CAPE CANAVERAL, Fla. -- Rookie astronaut Barbara Morgan has yet to be assigned to a flight crew, but the recent promise from NASA Administrator Sean O'Keefe that she will fly in 2004 has once again made her the most famous teacher in the nation.
The backup Teacher-in-Space to Christa McAuliffe, who died in the 1986 Challenger disaster, Morgan left her Idaho classroom in 1998 for the Johnson Space Center in Houston to become a full-time astronaut.
Morgan immersed herself in training and quietly pursued her dream until April when O'Keefe laid out his plans for NASA which included an emphasis on education as a primary mission for the space agency. O'Keefe also announced the addition of a new category of astronaut called the Educator Mission Specialist. Morgan was thrust into the spotlight.
Morgan is now among the astronauts receiving the most requests for media interviews and personal appearances, all of which she attempts to honor, squeezing them in between learning shuttle and station systems, as well as serving as a CAPCOM for an upcoming station assembly mission.
"I don't see myself as a celebrity and never will. That's not what this is all about," Morgan said during a recent interview.
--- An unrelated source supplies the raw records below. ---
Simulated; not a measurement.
{"formula": "Zr2GeSiSe2", "space_group": "P-4m2", "property": "plasma frequency and Fermi velocity", "method": {"name": "r²SCAN", "program": "The DFT code and BoltzTraP2 26.3.1", "known_error": "In our tests on 28 metals, its plasma frequencies missed the measured ones by 13% in the median and were mostly too high, most of all in the magnets Fe and FeSn, at 1.7 and 2.6 times the measured."}, "caution": "Some of these results are doubtful; see the notes after them.", "structure": {"cell": {"a": 3.667, "c": 8.456}, "sites": [["Zr", "2g", 0, 0.5, 0.2565], ["Ge", "1a", 0, 0, 0], ["Si", "1b", 0.5, 0.5, 0], ["Se", "2g", 0, 0.5, 0.6249]], "relaxed_in": "r²SCAN", "starting_structure": "a calculated one from the Open Quantum Materials Database"}, "values": {"plasma_frequency_eV": null, "rms_fermi_velocity_1e5_m_per_s": null, "resistivity_times_mean_free_path_1e-16_ohm_m2": null}, "ground_state": {"method": "r²SCAN", "program": "dft", "energy_above_hull_meV_per_atom": 5, "magnetic_order": "none"}, "notes_on_the_results": {"notes": ["The sums over the Fermi surface are at 300 K, without spin–orbit coupling. The plasma frequency is Drude's, unscreened. All electrons are taken to have one mean free path λ, which isn't calculated. Correlations that make electrons heavier are left out. The figures below failed a check, so they are only a guide, and aren't given as values.", "The plasma frequency is 2.34 eV in the ab plane and 1.10 along c, with a root mean square of 2.01. The root-mean-square velocity is 5.48 × 10⁵ m/s. On their own k-mesh, these sums have 0.098 states per eV and atom at the Fermi level.", "The resistivity times λ is 56.2 × 10⁻¹⁶ Ω m² in the ab plane and 171 along c, with a harmonic mean of 72.4.", "These figures aren't quite converged: between the two densest k-meshes that were used, the lowest, the middle and the highest plasma frequency differ by 0.01, 0.13 and 0.13 eV, and their root mean square by 5%.", "These figures fail our check of the slopes at some points, where the interpolated ones are about 7% too shallow."]}, "run_times": {"this_property": ["r²SCAN single point with band energies, 2 runs (6 atoms, 384 k-points): 13 s (bands at 75 k-points) and 15 s (bands at 180 k-points) on 4 vCPUs (AMD EPYC).", "r²SCAN single point with band energies, 18 runs (6 atoms, 384 k-points): from 9 s (bands at 320 k-points) to 30 s (bands at 2,479 k-points) on 16 vCPUs (AMD EPYC), summing to 5.7 min.", "BoltzTraP2, band interpolation and Boltzmann transport, 5 runs (6 atoms, 3 bands): from 4 s (180 irreducible k-points) to 74 s (2,736 irreducible k-points) on 4 vCPUs (AMD EPYC), summing to 1.7 min.", "BoltzTraP2, band interpolation and Boltzmann transport, 2 runs (6 atoms, 3 bands): 5.0 min (7,436 irreducible k-points) and 26 min (15,246 irreducible k-points) on 32 vCPUs (AMD EPYC).", "Together these used 18 vCPU-hours."]}}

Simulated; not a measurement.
{"formula": "C8H18Cl4Si2", "space_group": "P-1", "property": "Bader charges", "method": {"name": "r²SCAN+rVV10, with Bader's analysis of the density", "program": "our DFT code", "known_error": "In our tests on over 100 crystals, our DFT code's and VASP's mean charges of an element differed by 0.01 e in the median, and by about 0.3 e at most, in perchlorates, where our DFT code's match a calculation with all the electrons."}, "notes": ["Sites are numbered by element in the order of the structure's list, and are given only where an element's atoms differ by 0.05 e or more.", "A Bader charge is not an oxidation state: in a salt it's usually smaller, and in an alloy it also counts how the atoms share the space.", "Our own script averages the atoms' charges, and gives any maximum of the density on a bond between two like atoms of a non-metal or metalloid to those atoms.", "The remaining notes are on the crystal's structure and ground state.", "In a crystal of molecules, the gap in r²SCAN+rVV10 was typically 35 to 45% narrower than by G₀W₀ in our tests."], "values": {"mean_charges_e": {"Si": 2.16, "C": -0.19, "H": 0.02, "Cl": -0.77}, "charges_of_unlike_sites_e": {"C1": -0.67, "C2": -0.03, "C3": -0.03, "C4": -0.03}, "mean_basin_volumes_Å3": {"Si": 8.6, "C": 9.6, "H": 7.1, "Cl": 33.5}}, "structure": {"cell": {"a": 6.581, "b": 7.354, "c": 8.675, "alpha": 94.83, "beta": 108.12, "gamma": 112.17}, "sites": [["Si", "2i", 0.017, 0.0192, 0.1405], ["C", "2i", 0.0645, 0.27, 0.255], ["C", "2i", 0.0688, 0.2548, 0.431], ["C", "2i", 0.1366, 0.6755, 0.8376], ["C", "2i", 0.3014, 0.4318, 0.2652], ["H", "2i", 0.1007, 0.8526, 0.5704], ["H", "2i", 0.1071, 0.403, 0.5001], ["H", "2i", 0.1075, 0.5299, 0.7697], ["H", "2i", 0.1447, 0.6612, 0.9635], ["H", "2i", 0.2061, 0.2114, 0.5003], ["H", "2i", 0.3087, 0.7872, 0.847], ["H", "2i", 0.3023, 0.4513, 0.142], ["H", "2i", 0.3322, 0.5764, 0.336], ["H", "2i", 0.4496, 0.3972, 0.328], ["Cl", "2i", 0.2882, 0.2038, 0.857], ["Cl", "2i", 0.2965, 0.9561, 0.2693]], "relaxed_in": "r²SCAN+rVV10", "starting_structure": "a measured one from the Crystallography Open Database"}, "ground_state": {"method": "r²SCAN+rVV10", "program": "our DFT code", "energy_above_hull_meV_per_atom": 49, "magnetic_order": "none"}, "notes_on_the_results": {"notes": ["The remaining notes are on the crystal's structure and ground state.", "Its volume ends 6% smaller than in the measured structure from which it began. The calculation leaves out thermal and zero-point expansion."]}, "run_times": {"this_property": ["Our DFT code, r²SCAN+rVV10 single point with Bader charges (32 atoms, 120 k-points): 17 s on 16 vCPUs (AMD EPYC)."]}}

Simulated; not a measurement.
{"formula": "Mn7CrO16", "space_group": "P2/m", "property": "band gap and magnetic moments under pressure", "method": {"name": "r²SCAN+U (U = 1.7 eV on Mn and 1 eV on Cr), from cells of slightly less and more volume with the shape and atoms relaxed, at 0 K", "program": "dft", "known_error": "In our tests of r²SCAN on nine mostly stiff crystals without moments, the gap's dE/d ln V was on average 1.0 eV from the measured one and its dE/dP 7 meV per GPa, though a soft crystal's error per GPa can be many times that, and those tests say nothing of a magnet's slopes."}, "notes": ["The remaining notes are on the crystal's structure and ground state.", "In our tests on oxides, the gap in r²SCAN with a U missed measured ones by 0.5 eV on average, and was about as often too wide as too narrow.", "r²SCAN+U can choose the wrong magnetic order, or give one to a crystal that really has none."], "caution": "Some of these results are doubtful; see the notes after them.", "structure": {"cell": {"a": 5.719, "b": 5.713, "c": 8.088, "beta": 90.11}, "sites": [["Mn", "1a", 0, 0, 0], ["Mn", "1d", 0.5, 0, 0], ["Mn", "1f", 0, 0.5, 0.5], ["Mn", "4o", 0.2496, 0.2496, 0.7507], ["Cr", "1h", 0.5, 0.5, 0.5], ["O", "2m", 0.0283, 0, 0.765], ["O", "2m", 0.47, 0, 0.7651], ["O", "2n", 0.0289, 0.5, 0.7353], ["O", "2n", 0.4683, 0.5, 0.7365], ["O", "4o", 0.2488, 0.2794, 0.5161], ["O", "4o", 0.2499, 0.2207, 0.9859]], "relaxed_in": "r²SCAN+U (U = 1.7 eV on Mn and 1 eV on Cr)", "starting_structure": "a calculated one from the Materials Project"}, "values": {"gap_slope_with_pressure_meV_per_GPa": -6.0, "gap_slope_with_log_volume_eV": 0.68, "least_direct_gap_slope_with_log_volume_eV": null, "log_moment_slope_with_log_volume": 0.59, "hydrostatic_bulk_modulus_GPa": 112}, "ground_state": {"method": "r²SCAN+U", "program": "dft", "energy_above_hull_meV_per_atom": 93, "band_gap_eV": 0.71, "magnetic_order": "ferromagnetic"}, "notes_on_the_results": {"notes": ["With 2% less and more volume (steps of 0.02 in ln V), and the shape and atoms relaxed, in the same magnetic order, the pressure changes by +2.32 and −2.16 GPa, which is a bulk modulus of 112 GPa. Each 1% of volume changes a by 0.33%, b by 0.34% and c by 0.33%, and the angles too.", "The r²SCAN+U gap changes by −15 meV when squeezed and by +12 meV when stretched, so dE/d ln V is 0.68 eV and dE/dP is −6.0 meV per GPa.", "The least direct gap is given no slope, since the cell folds the bands of a smaller one.", "The integral of the spin density's size, which is 1.05 μB per atom, changes by −1.13% when squeezed and by +1.23% when stretched, so d ln m/d ln V is 0.59. The net moment doesn't change.", "A slope of under 1 eV in the volume is within the method's error, so even its sign is unsure."]}, "run_times": {"this_property": ["r²SCAN+U relaxation in a fixed cell, 7 runs (24 atoms, 150 k-points, spin-polarised): from 38 s (3 steps) to 1.8 min (4 steps) on 16 vCPUs, summing to 7.0 min.", "r²SCAN+U single point with band energies, 3 runs (24 atoms, 150 k-points, bands at 61 k-points, spin-polarised): 28 to 66 s each on 16 vCPUs, summing to 2.1 min.", "Together these used 2.4 vCPU-hours."]}}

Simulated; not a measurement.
{"formula": "Mg14MnSb", "space_group": "P-6m2", "property": "orbital make-up of the electronic states", "method": {"name": "r²SCAN, with Löwdin's projections of the states", "program": "our DFT code", "known_error": "In our tests on 61 crystals, our DFT code and VASP agreed within 0.05 eV on a centre and 1 point on a share nine times in ten, but another choice of orbitals often changes a share by 10 to 60% of itself, and typically moves a centre by 0.1 eV, or by 0.3 for an early metal's d and 0.7 for a metal's p."}, "notes": ["Our DFT code projects the states on free atoms' orbitals, made orthogonal by Löwdin's method, and our own script averages over energy, so counts and shares are approximate.", "A shell's centre is the mean energy of the middle 80% of its filled states, over all its element's atoms, and its marks are the means around their 10% and 90% points. Its count includes its share of the bonds, so a formally empty shell has one too.", "Energies are from the Fermi level, and states are counted down to −12 eV, or −17 for Sb 5s and Sb 5p. A shell may have gaps between its marks, so its centre is a mean and needn't be a level. Weight in a distant band can pull a mark far out, and the centre too.", "Densities of states are of both spins, and are converged to about 5%, except beside narrow peaks and in dips. Those at the Fermi level are averaged over about 0.1 eV, so beside a steep edge they take in its tail.", "These states are calculated without spin–orbit coupling, which would split Sb 5p.", "The remaining notes are on the crystal's structure and ground state.", "r²SCAN can give a metal moments that are too large, or that the real one lacks, and can choose the wrong order."], "caution": "Some of these results are doubtful; see the notes after them.", "values": {"filled_shells": {"Mn 3d": {"electrons_per_atom": 5.6, "centre_eV": -3.47, "lower_mark_eV": -3.9, "upper_mark_eV": -1.4}, "Sb 5s": {"electrons_per_atom": 1.9, "centre_eV": -9.76, "lower_mark_eV": -10.4, "upper_mark_eV": -4.2}, "Sb 5p": {"electrons_per_atom": 4.7, "centre_eV": -3.42, "lower_mark_eV": -5.6, "upper_mark_eV": -1.0}}, "states_at_the_fermi_level_per_eV_per_atom": 0.4, "mean_states_per_eV_per_atom_in_ranges_from_the_fermi_level": {"−1.5 to 0 eV": 0.39, "−0.3 to 0 eV": 0.42, "0 to 0.3 eV": 0.38, "0 to 1.5 eV": 0.45}, "shares_at_the_fermi_level_percent": {"Mn 3d": 11, "Sb 5p": 6, "the rest": 82}, "states_at_the_fermi_level_per_eV_per_atom_of_its_element": {"Mn 3d": 0.72, "Sb 5s": 0.013, "Sb 5p": 0.38}}, "structure": {"cell": {"a": 6.311, "c": 10.209}, "sites": [["Mg", "2g", 0, 0, 0.2489], ["Mg", "3j", 0.8329, 0.1671, 0], ["Mg", "3k", 0.8338, 0.1662, 0.5], ["Mg", "6n", 0.4986, 0.5014, 0.2439], ["Mn", "1c", "1/3", "2/3", 0], ["Sb", "1d", "1/3", "2/3", 0.5]], "relaxed_in": "r²SCAN", "starting_structure": "a calculated one from the Alexandria database"}, "ground_state": {"method": "r²SCAN", "program": "our DFT code", "energy_above_hull_meV_per_atom": 69, "magnetic_order": "antiferromagnetic"}, "notes_on_the_results": {"notes": ["Within 1.5 eV of the Fermi level the density of states, per eV and atom and averaged over about 0.1 eV, is highest (0.61) at the upper end of that range. Within 1.5 eV of the Fermi level it is lowest (0.31) at −0.85 eV.", "The rest of the states lies in shells that aren't named, such as most elements' outer s, or in no orbital, as between the atoms. At the Fermi level it is so large that the named shells are a poor description. Most metals' empty p shells aren't projected on, so their neighbours' counts and shares take in part of that weight."]}, "run_times": {"this_property": ["Our DFT code, r²SCAN single point with density of states (32 atoms, 147 k-points, 576-point k-mesh for the density of states, spin-polarised): 4.0 min on 16 vCPUs (Intel Xeon)."]}}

What this is all about, according to Morgan, is putting a focus on education, and doing it in a way that demonstrates NASA's long term commitment to the goal.
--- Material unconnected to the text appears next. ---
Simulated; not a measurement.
{"formula": "KAgO", "space_group": "I4/mmm", "property": "point defect", "of": {"defect": "Ag vacancy"}, "method": {"name": "HSE06 supercell at one k-point, with the atoms held where r²SCAN left them after a search in PBEsol, and corrected for its size", "program": "VASP 6.6.1, with our DFT code for the band gap and the permittivities, and pydefect 0.10.1 for the correction", "known_error": "This sort of defect wasn't checked systematically, but donors' levels deeper than 0.1 eV were 0.3 eV from measured ones on average, and anion vacancies' 0.5 eV; it binds localised holes less deeply than our study in r²SCAN, by up to 2 eV in the widest gaps."}, "notes": ["Charges from +3 to −1 were calculated, in a supercell of 48 atoms whose images lie 10.9 Å apart. There, at one mean-value k-point, away from Γ, VASP relaxed 14 defect structures with PBEsol, and then, with r²SCAN, the best at each charge that the defect held. A relaxation stops, often at its first step in the second functional, once it is predicted to gain under 4 meV more in the first or 8 meV in the second, and that gain is counted. One that runs out of steps may have up to 50 meV left. The size correction (after Kumagai and Oba) uses a static permittivity of 5.0 to 6.3 by axis.", "The remaining notes are on the crystal's structure and ground state.", "r²SCAN puts Cu's and Ag's filled d levels too high, so such a compound's gap is typically 0.8 to 1.5 eV too narrow, and can close."], "caution": "Some of these results are doubtful; see the notes after them.", "structure": {"cell": {"a": 9.837, "c": 5.447}, "sites": [["K", "8i", 0.3213, 0, 0], ["Ag", "8h", 0.3513, 0.3513, 0], ["O", "8j", 0.2049, 0.5, 0]], "relaxed_in": "r²SCAN", "starting_structure": "a measured one from the Crystallography Open Database"}, "values": {"stable_charges": null, "transition_levels": null}, "ground_state": {"method": "r²SCAN", "program": "our DFT code", "energy_above_hull_meV_per_atom": 0, "magnetic_order": "none"}, "notes_on_the_results": {"notes": ["VASP then ran HSE06 on four of the defect's structures and on the perfect cell, with the atoms held. Those are the states that were stable in r²SCAN or might become so, and the hybrid hasn't tested any other charge. The valence-band top is the perfect cell's highest level, moved by r²SCAN's step from its k-point to the true top, and the gap of 2.9 eV is HSE06's by our DFT code.", "Its levels in HSE06 aren't settled, since not every run finished soundly.", "Counting from the valence-band top, the study from r²SCAN's energies, in the same gap, has (+1/0) unsettled at 0.22 eV; (0/−1) at 1.39 eV. That study's energy at a charge of 0 isn't plain r²SCAN's, whose self-interaction tends to spread a carrier. The trapped hole's energy is taken from its orbital, as calculated in the same structure without that carrier.", "These further numbers aren't settled. By HSE06's own states, at +1, 0 and −1, (+1/0) lies 0.74 eV above the valence-band top, and (0/−1) lies 1.20 eV above the valence-band top."]}, "run_times": {"this_property": ["Our DFT code, r²SCAN single point (12 atoms, 45 k-points): 5 s on 4 vCPUs (Intel Xeon).", "Our DFT code, HSE06 single point with band energies (12 atoms, 45 k-points, bands at 2 k-points): 47 s on 16 vCPUs (Intel Xeon).", "Our DFT code, r²SCAN single point with band energies (12 atoms, 81 k-points, bands at 4 k-points): 7 s on 4 vCPUs (Intel Xeon).", "Our DFT code, r²SCAN DFPT Γ-point phonons, permittivity and Born charges with their ground state (12 atoms, 81 k-points, further k-points of its own for the field's response): 36 s on 16 vCPUs (AMD EPYC).", "pydefect, finite-size charge corrections, 21 runs: 2 to 3 s each on 4 vCPUs, summing to 46 s.", "Its runs, timed or not, include those on the perfect crystal, and the semilocal search for the defect's structures."]}}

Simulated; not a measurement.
{"formula": "Hf(AsO4)F", "space_group": "C2/m", "property": "elastic stiffness", "method": {"name": "r²SCAN, from the stresses under strains of about 1% with the atoms relaxed, at 0 K", "program": "dft", "known_error": "In our tests of r²SCAN on semiconductors and insulators without moments, the bulk modulus was typically 6% from the measured one (167 crystals), and the shear modulus 4%, mostly too high (57)."}, "notes": ["The constants are the independent ones, in Voigt's notation, with x along a and y in the plane of a and b.", "The first three moduli are a polycrystal's, as Hill's means of Reuss's and Voigt's bounds, and they give the sound speeds and the Debye temperature. The hydrostatic bulk modulus is a single crystal's, in the limit of zero pressure. The minimum conductivity is Cahill's estimate of what vibrations alone would carry in the same solid fully disordered, at high temperature, and isn't the crystal's.", "An elastically stable crystal can still have unstable vibrations.", "The values leave out spin–orbit coupling.", "The remaining notes are on the crystal's structure and ground state.", "The gap in r²SCAN is typically 20 to 30% too narrow, by our tests."], "structure": {"cell": {"a": 8.796, "b": 6.658, "c": 6.416, "beta": 107.49}, "sites": [["Hf", "4i", 0.2153, 0, 0.1179], ["As", "4i", 0.3503, 0, 0.7064], ["O", "4i", 0.2308, 0, 0.4533], ["O", "4i", 0.4565, 0, 0.2644], ["O", "8j", 0.1962, 0.3142, 0.1401], ["F", "4i", 0.0239, 0, 0.8335]], "relaxed_in": "r²SCAN", "starting_structure": "a calculated one from the Alexandria database"}, "values": {"bulk_modulus_GPa": 129, "shear_modulus_GPa": 58.3, "young_modulus_GPa": 152, "poisson_ratio": 0.3, "elastically_stable": true, "elastic_constants_GPa": {"C11": 226, "C12": 52.5, "C13": 110, "C22": 292, "C23": 53.2, "C33": 253, "C44": 28.9, "C55": 71.8, "C66": 42.5, "C15": 37.6, "C25": 4.0, "C35": 31.2, "C46": -2.8}, "density_g_per_cm3": 6.24, "hydrostatic_bulk_modulus_GPa": 125, "bulk_modulus_bounds_GPa": [125, 134], "shear_modulus_bounds_GPa": [50.9, 65.6], "universal_anisotropy_index": 1.5, "bulk_over_shear_modulus": 2.21, "young_moduli_along_x_y_z_GPa": [166, 275, 194], "linear_compressibilities_along_x_y_z_per_TPa": [3.15, 2.46, 2.42], "longitudinal_sound_speed_km_per_s": 5.76, "transverse_sound_speed_km_per_s": 3.06, "mean_sound_speed_km_per_s": 3.42, "debye_temperature_K": 435, "minimum_lattice_thermal_conductivity_W_per_m_K": 1.2}, "ground_state": {"method": "r²SCAN", "program": "dft", "energy_above_hull_meV_per_atom": 0, "magnetic_order": "none"}, "run_times": {"this_property": ["r²SCAN relaxation in a fixed cell for the elastic constants, 9 runs (14 atoms, 147 k-points): from 10 s (2 steps) to 27 s (6 steps) on 16 vCPUs (AMD EPYC), summing to 2.8 min."]}}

"One of the areas where we lack is having good role models," said Albert Koller, executive director of aerospace technology programs at Brevard Community College, which has several campuses along Florida's Space Coast. "Barbara Morgan provides that good role model, cast in a very exciting venue when you put teachers in space."
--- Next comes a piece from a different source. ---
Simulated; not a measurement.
{"formula": "YVSe4", "space_group": "P-1", "property": "band gap under pressure", "method": {"name": "r²SCAN+rVV10, from cells of slightly less and more volume with the shape and atoms relaxed, at 0 K", "program": "dft", "known_error": "In our tests of r²SCAN on nine mostly stiff crystals without moments, the gap's dE/d ln V was on average 1.0 eV from the measured one and its dE/dP 7 meV per GPa, though a soft crystal's error per GPa can be many times that."}, "notes": ["Its molecules, chains or layers are only weakly bound to one another, so the modulus, and any slope per GPa, is rough.", "The remaining notes are on the crystal's structure and ground state.", "The gap in r²SCAN+rVV10 is typically 20 to 30% too narrow, by our tests."], "caution": "Some of these results are doubtful; see the notes after them.", "structure": {"cell": {"a": 6.688, "b": 6.987, "c": 7.163, "alpha": 85.69, "beta": 90.3, "gamma": 81.68}, "sites": [["Y", "2i", 0.2033, 0.1986, 0.0611], ["V", "2i", 0.2982, 0.7641, 0.8056], ["Se", "2i", 0.0749, 0.038, 0.7288], ["Se", "2i", 0.1039, 0.5242, 0.7706], ["Se", "2i", 0.4006, 0.7784, 0.1067], ["Se", "2i", 0.4362, 0.2524, 0.3828]], "relaxed_in": "r²SCAN+rVV10", "starting_structure": "a calculated one from the Open Quantum Materials Database"}, "values": {"gap_slope_with_pressure_meV_per_GPa": -50.3, "gap_slope_with_log_volume_eV": 0.96, "least_direct_gap_slope_with_log_volume_eV": 1.25, "hydrostatic_bulk_modulus_GPa": 19.0}, "ground_state": {"method": "r²SCAN+rVV10", "program": "dft", "energy_above_hull_meV_per_atom": 119, "band_gap_eV": 1.13, "magnetic_order": "none"}, "notes_on_the_results": {"notes": ["With 2% less and more volume (steps of 0.02 in ln V), and the shape and atoms relaxed, the pressure changes by +0.42 and −0.34 GPa, which is a bulk modulus of 19.0 GPa. Each 1% of volume changes a by 0.18%, b by 0.33% and c by 0.49%, and the angles too.", "The r²SCAN+rVV10 gap changes by −19 meV when squeezed and by +19 meV when stretched, so dE/d ln V is 0.96 eV and dE/dP is −50.3 meV per GPa.", "The least direct gap changes by −25 meV when squeezed and by +25 meV when stretched, so its dE/d ln V is 1.25 eV and its dE/dP is −65.6 meV per GPa.", "A slope of under 1 eV in the volume is within the method's error, so even its sign is unsure."]}, "run_times": {"this_property": ["r²SCAN+rVV10 relaxation in a fixed cell, 11 runs (12 atoms, 140 k-points): from 12 s (1 step) to 75 s (5 steps) on 16 vCPUs, summing to 7.2 min.", "r²SCAN+rVV10 single point with band energies, 3 runs (12 atoms, 36 k-points, bands at 70 k-points): 8 to 23 s each on 16 vCPUs, summing to 42 s.", "Together these used 2.1 vCPU-hours."]}}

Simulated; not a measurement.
{"formula": "FeSe2", "space_group": "Pnnm", "property": "sound speeds, the Debye temperature, and rough estimates of the thermal conductivity", "method": {"name": "Christoffel's equation for sound, starting from the crystal as relaxed in PBE", "program": "dft", "run_in": "PBE", "by_quantity": ["Debye temperature, longitudinal speed of sound, transverse speed of sound: PBE, from the elastic constants"], "in_general": "The elastic constants, from strained cells in the ground state's own method, give the speeds and the Debye temperature. Cahill's model gives the conductivity of a glass, and Slack's formula a rough one for the crystal, with no scattering calculated and the anharmonicity guessed from Poisson's ratio. In our test on 51 measured crystals, with r²SCAN's elastic constants, Slack's was typically off by a factor of 2.6, either way. The ground state's own program gives the stresses. Our own scripts fit the elastic constants to them, and apply the published formulas."}, "values": {"longitudinal_sound_speed_of_a_polycrystal_in_km/s": 5.85, "shear_sound_speed_of_a_polycrystal_in_km/s": 3.61, "Debye_mean_of_the_sound_speeds_in_km/s": 3.96, "highest_sound_speed_in_any_direction_in_km/s": 6.37, "lowest_sound_speed_in_any_direction_in_km/s": 3.14, "acoustic_impedance_of_a_polycrystal_in_MRayl": 41.6, "Debye_temperature_from_the_elastic_constants_in_K": 462, "least_lattice_thermal_conductivity_at_300_K_by_Cahill's_model_in_W/(m_K)": 0.98, "lattice_thermal_conductivity_at_300_K_by_Slack's_formula_in_W/(m_K)": 38.1}, "structure": {"cell": {"a": 4.803, "b": 5.777, "c": 3.6}, "sites": [["Fe", "2a", 0, 0, 0], ["Se", "4g", 0.2182, 0.3674, 0]], "relaxed_in": "PBE", "starting_structure": "a measured one from the Crystallography Open Database"}, "notes_on_the_results": {"notes": ["Sound, from the elastic constants by the DFT code's PBE: in a polycrystal 5.85 km/s lengthwise and 3.61 in shear, from a bulk modulus of 119 GPa, a shear modulus of 92.7 GPa and a density of 7.11 g/cm³. Its acoustic impedance is 41.6 MRayl.", "The three waves' speeds in km/s are 5.54, 3.97 and 3.81 along a; 6.37, 3.97 and 3.14 along b; 5.72, 3.81 and 3.14 along c. Over all directions they range from 3.14 to 6.37.", "Debye temperature: 462 K, from a mean speed of 3.96 km/s, which is over the single crystal's directions and weights the slowest waves most.", "Cahill's model gives 0.98 W/(m K) at 300 K for the conductivity that its lattice would have as a glass, which is roughly the least that it could have.", "Slack's formula gives 38 W/(m K) at 300 K, for 6 atoms in the primitive cell and a Grüneisen parameter of 1.25, which is only guessed from Poisson's ratio, 0.19. No scattering of phonons was calculated."]}, "run_times": {"this_calculation": ["PBE relaxation in a fixed cell for the elastic constants, 6 runs (6 atoms, 3,192 k-points): from 31 s to 93 s (both of those: 3 steps) on 16 vCPUs, summing to 5.0 min."]}}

So Morgan will fly some time in 2004, becoming the first of what is expected to be several new teachers who are to be selected during the coming months and then trained as full time astronauts.
Details of the selection process and the criteria NASA will use is still being ironed out by the agency's education program managers, said Bob Jacobs, a NASA spokesman in Washington, D.C.
"Since the Administrator's announcement in April," says Jacobs, "the agency's Education Enterprise has been working with the Department of Education to identify selection criteria and the mechanism necessary to bring teachers and other qualified individuals into the astronaut corps as an Educator Mission Specialist."
As soon as the details are ironed out and announced NASA should expect to be swamped with applications.
"I think there will be a mob scene for people who are delighted for a chance to even be considered for such a prestigious and challenging assignment as that one," Koller said. "I'm delighted this is happening. If you look across the country right now you can see we have sort of a crisis emerging in math and science areas, where American students simply aren't stepping up to bat."
Koller's comments are supported by this year's National Science Foundation survey that found weakness in some levels of scientific education and noted that the United States continues to depend heavily on foreign-born scientists.
The report also stated that 70 percent of American adults do not understand the scientific process, many believe in mysterious psychic powers and others may be quick to accept phony science reports.
Morgan dodged a question about the report's conclusions.
"You're always looking for ways on how to make things better and how to improve and push the learning process," Morgan said. "We've got some great teaching and great students and great education going on. I think we're on the right track here."